The age and size of these fossils make it a unique find, Maisey explained.

"This shark from Texas is somewhere around about 300 million years old, and that's pretty far back from other Cretaceous ones that tend to be about 75-80 million years old, so there's a gap in between from the age of the dinosaurs," Maisey said. "You also never see sharks that are more than 3 meters [9.8 feet] long. The biggest one I ever saw was more than 3 meters and it didn't have very big teeth. That doesn't mean that they didn't exist, but we just haven't seen them."

Maisey notes that without a complete skeleton or other remains from the surrounding area, the size of the sharks that left these fossils can only be roughly estimated.

"All of these [estimates] are very preliminary since we only have these fragments," he said. "We know what they are and we know they were big and we can only estimate their body size."

He applauded the efforts of McKinzie and Williams, and other amateur fossil hunters who collect and donate such specimens for scientific research. For example, in August, National Geographic reported that Jason Osborne of nonprofit fossil collection group Paleo Quest helped collect a 5-million-year-old baleen whale skull in a Virginia swamp that Osborne had discovered two years earlier.

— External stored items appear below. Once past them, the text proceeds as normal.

PET-OMat-S (machine-learned potential) run on CdAsP (I212121) finished: cell volume per atom = 25 Å³ per atom
HISS run on TiAg2Al (P4/mmm), on the lattice of TiCu2Al (remark: without LO-TO splitting) finished: maximum zone-center phonon frequency (no LO-TO splitting) = 351 cm-1
r²SCAN run on YTa7O19 (yttrium heptatantalate) (P-6c2, hexagonal), +1.5% equibiaxial strain in (0001) (remark: without LO-TO splitting) finished: maximum zone-center phonon frequency (no LO-TO splitting) = 988 cm-1
HSE run on cotunnite hafnia (Pnma, orthorhombic), under biaxial strain of +3% in the (001) plane, other dimensions fixed finished: theoretical band gap = 5.0 eV; vs measured: unstrained HfO2 (phase not stated): band gap = 5.8 eV (approximate value)
r²SCAN run on KBaP (F-43m, cubic) finished: cell volume per atom = 37 Å³ per atom
HSE06+D3(BJ) run on C10H8Cl2CuI2N2 (P-1), +1.5% uniaxial strain along [100], other dimensions held (remark: doubtful) finished: hole eff. mass (directional harmonic avg.) = 1.565 mₑ
r²SCAN run on Pb4SSe3 (Cmmm, orthorhombic) finished: ρ = 7.922 g/cm3, average nearest-neighbor distance ⟨dNN⟩ = 3.044 angstrom, cell parameter a = 8.667 angstrom, lattice constant b = 12.26 angstrom, c = 4.333 angstrom, average nearest-neighbor distance at the 6-coordinate Pb site = 3.064 angstrom
MS-B86bl run on 2H-niobium diselenide, +4.5% strain along [1-100], no Poisson relaxation finished: density of states N(E) averaged over approximately EF ± 0.2 eV = 0.962 states/eV per atom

Maisey says these enthusiasts are doing a great service by not only dedicating their spare time to finding these specimens but also donating them for scientific study instead of just sticking them on a mantle or packing them away in a private collection.

For something like that whale skull, "If we didn't have these people going out and trying to find it, we never would have had it," Maisey said.

So thanks for not hanging on to those fossilized skulls and fragments to make summer movie props out of, and for leaving them to their proper place in museums and our nightmares.